_What is expected_
The response must consist of the lines below from the one with "Cu 1.23 4.577 7.231" through the one with "Cu 2.822 1.222 12.822", exactly as they appear and with both ends kept.

_Records for the task_
Relaxed structures: BaCuZn2

Films of BaCuZn2 with (11-20) faces were cut to different thicknesses. Each has the bulk's composition, and bare surfaces. The in-plane lattice was held at the bulk's, and all atoms relaxed.

BaCuZn2 (R3m), relaxed in PBEsol (VASP):
{"group": "R3m", "cell": {"a": 4.315, "c": 16.913}, "sites": [["Ba", "3a", 0, 0, 0.999], ["Cu", "3a", 0, 0, 0.8123], ["Zn", "3a", 0, 0, 0.1874], ["Zn", "3a", 0, 0, 0.4914]]}

The (11-20) surface of BaCuZn2 (R3m), 4.3 Å film, relaxed in r2SCAN (VASP):
8
Lattice="6.2796 0.0325 0 -3.0417 6.8832 0 0 0 15.1575" pbc="T T F"
Ba -1.519 3.526 6.217
Zn 3.309 0.038 6.447
Zn 1.752 2.159 6.538
Cu 1.47 4.72 6.643
Cu 2.991 1.278 8.515
Zn 0.231 5.6 8.619
Zn 1.788 3.48 8.71
Ba 0.002 0.085 8.941

The (11-20) surface of BaCuZn2 (R3m), 4.3 Å film, relaxed in PBEsol (VASP):
8
Lattice="6.1636 0 0 -3.0209 6.8362 0 0 0 15.1575" pbc="T T F"
Ba -1.54 3.502 6.31
Zn 3.312 0.043 6.441
Zn 1.657 2.102 6.543
Cu 1.438 4.676 6.645
Cu 2.948 1.258 8.513
Zn 0.147 5.52 8.614
Zn 1.802 3.461 8.717
Ba -0.03 0.084 8.847

The (11-20) surface of BaCuZn2 (R3m), 6.5 Å film, relaxed in r2SCAN (VASP):
12
Lattice="6.2796 0.0325 0 -3.0417 6.8832 0 0 0 17.315" pbc="T T F"
Ba -1.423 3.501 5.838
Zn 1.873 2.27 6.778
Zn -0.005 6.755 6.876
Cu 1.257 4.598 7.285
Ba 6.077 0.355 8.658
Cu 3.279 1.543 8.658
Zn 3.196 3.96 8.658
Zn -0.72 5.019 8.658
Cu 1.257 4.598 10.031
Zn -0.005 6.755 10.439
Zn 1.873 2.27 10.537
Ba -1.423 3.501 11.477

The (11-20) surface of BaCuZn2 (R3m), 6.5 Å film, relaxed in PBEsol (VASP):
12
Lattice="6.1636 0 0 -3.0209 6.8362 0 0 0 17.315" pbc="T T F"
Ba -1.429 3.45 5.895
Zn 1.798 2.236 6.789
Zn -0.033 6.707 6.861
Cu 1.23 4.577 7.231
Ba 5.97 0.29 8.658
Cu 3.226 1.511 8.658
Zn 3.099 3.919 8.658
Zn -0.704 4.977 8.658
Cu 1.23 4.577 10.084
Zn 1.798 2.236 10.526
Zn -0.033 6.707 10.454
Ba -1.429 3.45 11.42

The (11-20) surface of BaCuZn2 (R3m), 8.6 Å film, relaxed in r2SCAN (VASP):
16
Lattice="6.2796 0.0325 0 -3.0417 6.8832 0 0 0 19.4725" pbc="T T F"
Ba -1.52 3.546 6.048
Zn 1.839 2.227 6.576
Zn 0.135 6.894 6.567
Cu 1.329 4.67 6.651
Ba -0.001 0.001 8.556
Cu 3.068 1.381 8.645
Zn 1.924 3.557 8.749
Zn 0.21 5.493 8.694
Zn 3.445 0.115 10.724
Zn 1.731 2.051 10.779
Cu 1.547 4.823 10.827
Ba -1.521 3.443 10.916
Cu 2.85 1.228 12.821
Zn 1.656 3.452 12.906
Zn 0.318 5.669 12.897
Ba 0.001 0.104 13.424

The (11-20) surface of BaCuZn2 (R3m), 8.6 Å film, relaxed in PBEsol (VASP):
16
Lattice="6.1636 0 0 -3.0209 6.8362 0 0 0 19.4725" pbc="T T F"
Ba -1.531 3.511 6.203
Zn 1.734 2.182 6.589
Zn 0.098 6.825 6.57
Cu 1.311 4.64 6.65
Cu 3.01 1.346 8.645
Ba 3.144 6.831 8.556
Zn 1.927 3.544 8.744
Zn 0.163 5.438 8.715
Zn 3.438 0.126 10.729
Zn 1.673 2.019 10.758
Cu 1.499 4.764 10.828
Ba 4.654 3.413 10.916
Cu 2.822 1.222 12.822
Zn 1.609 3.407 12.903
Zn 0.224 5.6 12.884
Ba -0.021 0.092 13.27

_Written response_
Cu 1.23 4.577 7.231
Ba 5.97 0.29 8.658
Cu 3.226 1.511 8.658
Zn 3.099 3.919 8.658
Zn -0.704 4.977 8.658
Cu 1.23 4.577 10.084
Zn 1.798 2.236 10.526
Zn -0.033 6.707 10.454
Ba -1.429 3.45 11.42

The (11-20) surface of BaCuZn2 (R3m), 8.6 Å film, relaxed in r2SCAN (VASP):
16
Lattice="6.2796 0.0325 0 -3.0417 6.8832 0 0 0 19.4725" pbc="T T F"
Ba -1.52 3.546 6.048
Zn 1.839 2.227 6.576
Zn 0.135 6.894 6.567
Cu 1.329 4.67 6.651
Ba -0.001 0.001 8.556
Cu 3.068 1.381 8.645
Zn 1.924 3.557 8.749
Zn 0.21 5.493 8.694
Zn 3.445 0.115 10.724
Zn 1.731 2.051 10.779
Cu 1.547 4.823 10.827
Ba -1.521 3.443 10.916
Cu 2.85 1.228 12.821
Zn 1.656 3.452 12.906
Zn 0.318 5.669 12.897
Ba 0.001 0.104 13.424

The (11-20) surface of BaCuZn2 (R3m), 8.6 Å film, relaxed in PBEsol (VASP):
16
Lattice="6.1636 0 0 -3.0209 6.8362 0 0 0 19.4725" pbc="T T F"
Ba -1.531 3.511 6.203
Zn 1.734 2.182 6.589
Zn 0.098 6.825 6.57
Cu 1.311 4.64 6.65
Cu 3.01 1.346 8.645
Ba 3.144 6.831 8.556
Zn 1.927 3.544 8.744
Zn 0.163 5.438 8.715
Zn 3.438 0.126 10.729
Zn 1.673 2.019 10.758
Cu 1.499 4.764 10.828
Ba 4.654 3.413 10.916
Cu 2.822 1.222 12.822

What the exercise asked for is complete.